Last year the Pennsylvania Supreme Court had agreed to take up a case of first impression to determine whether certain “visit communications” between inmates and their visitors fall within the exceptions to Pennsylvania’s Wiretapping and Electronic Surveillance Control Act.
Pennsylvania’s Wiretap Act generally prohibits intercepting, using or disclosing communications. The Act contains 18 exceptions to the general prohibition on intercepting communications. In Commonwealth v. Fant , the Pennsylvania Supreme Court held that “visit communications,” conversations that occur between an inmate and his visitor using a “telephone-like apparatus” are not subject to the correctional facility telephone exception under the Wiretap Act.
In October of 2013, Raheim Fant pled not guilty to various charges stemming from an incident during which he allegedly stabbed a man. While awaiting trial he was detained in a county correctional facility. The Commonwealth planned on entering into evidence audio recordings from the correctional facility. All but two of the recordings were conversations between Fant and his visitors in the facility’s visitation room.
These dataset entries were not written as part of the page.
{"formula": "amorphous Ge20Si13Se67", "xc": "ML-r²SCAN+D3", "remark": "a learned potential made the glass", "formation energy [eV/atom]": -0.3}
{"formula": "a-SiSrOxNy (Si:Sr = 71:29, O:N = 63:37)", "xc": "ML-r²SCAN", "remark": "a learned potential made the glass", "formation energy [eV/atom]": -2.3}
{"formula": "amorphous As39Sb19S42", "xc": "ML-r²SCAN+D3", "remark": "a learned potential made the glass", "formation energy [eV/atom]": 0.0}
{"formula": "amorphous Si57Ti34Ta9 oxide", "xc": "ML-r²SCAN", "remark": "a learned potential made the glass", "formation energy [eV/atom]": -2.9}
{"formula": "a-Si0.6Y0.28Ti0.12O1.86", "xc": "ML-r²SCAN", "remark": "a learned potential made the glass", "formation energy [eV/atom]": -3.2}
{"formula": "amorphous Si91Ti9 oxynitride with 28% N", "xc": "ML-r²SCAN", "remark": "a learned potential made the glass", "formation energy [eV/atom]": -2.3}
{"formula": "amorphous Si46Al43Ti11 oxynitride with 22% N", "xc": "ML-r²SCAN", "remark": "a learned potential made the glass", "formation energy [eV/atom]": -2.6}
{"formula": "amorphous As63La32Y5 oxynitride with 37% N", "xc": "ML-r²SCAN", "remark": "a learned potential made the glass", "formation energy [eV/atom]": -1.9}
{"formula": "amorphous As27Ga6Se67", "xc": "ML-r²SCAN+D3", "remark": "a learned potential made the glass", "formation energy [eV/atom]": -0.1}
{"formula": "a-La0.56Al0.3Si0.14O1.57", "xc": "ML-r²SCAN", "remark": "a learned potential made the glass", "formation energy [eV/atom]": -3.4}
{"formula": "a-TaSiYOxNy (Ta:Si:Y = 55:35:10, O:N = 87:13)", "xc": "ML-r²SCAN", "remark": "a learned potential made the glass", "formation energy [eV/atom]": -2.7}
{"formula": "a-SiTiTaOxNy (Si:Ti:Ta = 74:17:9, O:N = 94:6)", "xc": "ML-r²SCAN", "remark": "a learned potential made the glass", "formation energy [eV/atom]": -2.8}
{"formula": "a-Te0.69Sc0.19Al0.12O1.845", "xc": "ML-r²SCAN", "remark": "a learned potential made the glass", "formation energy [eV/atom]": -1.9}
{"formula": "a-Si0.37Y0.36Sc0.27O1.685", "xc": "ML-r²SCAN", "remark": "a learned potential made the glass", "formation energy [eV/atom]": -3.5}
{"formula": "amorphous Si51La39Al10 oxynitride with 39% N", "xc": "ML-r²SCAN", "remark": "a learned potential made the glass", "formation energy [eV/atom]": -2.5}
{"formula": "amorphous As81Ta19 oxide", "xc": "ML-r²SCAN", "remark": "a learned potential made the glass", "formation energy [eV/atom]": -2.0}
{"formula": "a-Al0.45Si0.25Sr0.18Mg0.12O1.475", "xc": "ML-r²SCAN", "remark": "a learned potential made the glass", "formation energy [eV/atom]": -3.1}
{"formula": "a-SiYScOxNy (Si:Y:Sc = 54:27:19, O:N = 77:23)", "xc": "ML-r²SCAN", "remark": "a learned potential made the glass", "formation energy [eV/atom]": -2.8}
{"formula": "a-GeMgAlOxNy (Ge:Mg:Al = 70:23:7, O:N = 67:33)", "xc": "ML-r²SCAN", "remark": "a learned potential made the glass", "formation energy [eV/atom]": -1.8}
{"formula": "amorphous Al63Si37 oxynitride with 10% N", "xc": "ML-r²SCAN", "remark": "a learned potential made the glass", "formation energy [eV/atom]": -2.8}
{"formula": "a-Si0.8La0.16Sc0.04O1.9", "xc": "ML-r²SCAN", "remark": "a learned potential made the glass", "formation energy [eV/atom]": -3.1}
{"formula": "a-GaMgOxNy (Ga:Mg = 67:33, O:N = 62:38)", "xc": "ML-r²SCAN", "remark": "a learned potential made the glass", "formation energy [eV/atom]": -1.8}
{"formula": "a-Ge0.12Te0.77Se0.11", "xc": "ML-r²SCAN+D3", "remark": "a learned potential made the glass", "formation energy [eV/atom]": 0.1}
{"formula": "a-Si0.37Se0.63", "xc": "ML-r²SCAN+D3", "remark": "a learned potential made the glass", "formation energy [eV/atom]": -0.4}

Once Fant received the recordings from the Commonwealth, he filed a motion to exclude the visit conversations and any evidence recovered as a result of the conversations. The Suppression Court granted Fant’s motion concluding that the visit conversations were not “telephone calls” because the “everyday common sense use of the word telephone does not include this [type of] scenario.” The Suppression Court based its decision on the fact that visit conversations utilize an apparatus that resembles a telephone and requires an inmate to punch in ID numbers. The Suppression Court further stated that the conversations did not involve the use of a telephone company, telephone lines or equipment outside of the facility.
Disagreeing with the decision, the Commonwealth appealed and the Superior Court reversed. The Superior Court concluded that “under any common meaning … the apparatus in question is a telephone,” and therefore would fall within the purview of the correctional facility exception to the prohibition of intercepting communications.
The Supreme Court focused its analysis on determining the meaning of “telephone” under the Wiretap Act since the Act does not define the term. When a term is not defined in a statute, courts are generally required to give the term its ordinary meaning. The Court notes that ordinarily, “a person would not consider a face-to-face conversation at a prison between an inmate and a visitor to be a telephone call.”
In addressing the question of what is a telephone call, the Court interprets the word “telephone” in the context of the surrounding words. The biggest distinction the Court makes between telephone calls and visitation conversations is that the word “calls” alongside “telephone” indicates the meaning of telephone is a “device capable of making calls.” In order to make these “calls” telephone companies are involved to connect the caller to the receiver and for this to happen, the caller must dial a telephone number.
The Court came to the conclusion that the plain meaning of a “telephone call” is a type of communication that has three requirements: (1) involves the dialing of a telephone number; (2) involves a device that is connected to a telephone company; and (3) permits a caller to converse with a recipient whose similar device is associated with the dialed telephone number. Since the “telephone” used during the facility visits did not connect to a telephone company nor did it require dialing a telephone number to connect with the visitor, the majority held that the decision to suppress the visit conversations was proper.
Justice Baer along with Justice Mundy had a differing view that communications between an inmate and his visitor at a correctional facility are telephone calls and fall within the exception. The purpose of authorizing the interception of inmate’s telephone calls is to “safeguard the orderly operation of the facility and the prosecution and investigation of a case.” The dissent was concerned that if a visitor telephone call could not be monitored or recorded, inmates could freely use these types of conversations to conspire with others.
Without the exception, law enforcement would be required to get a warrant for a wiretap. This exception removes the need for court approval with respect to intercepting telephone calls to and from an inmate.
Even though the Court held that visit conversations cannot be recorded, inmates should be reminded that anything they say and do while imprisoned may be used against them. Do you agree with the majority opinion that visitation communications are not telephone calls or do you agree with Justice Baer that “an instrument that resembles a telephone and acts as a telephone … is a telephone?”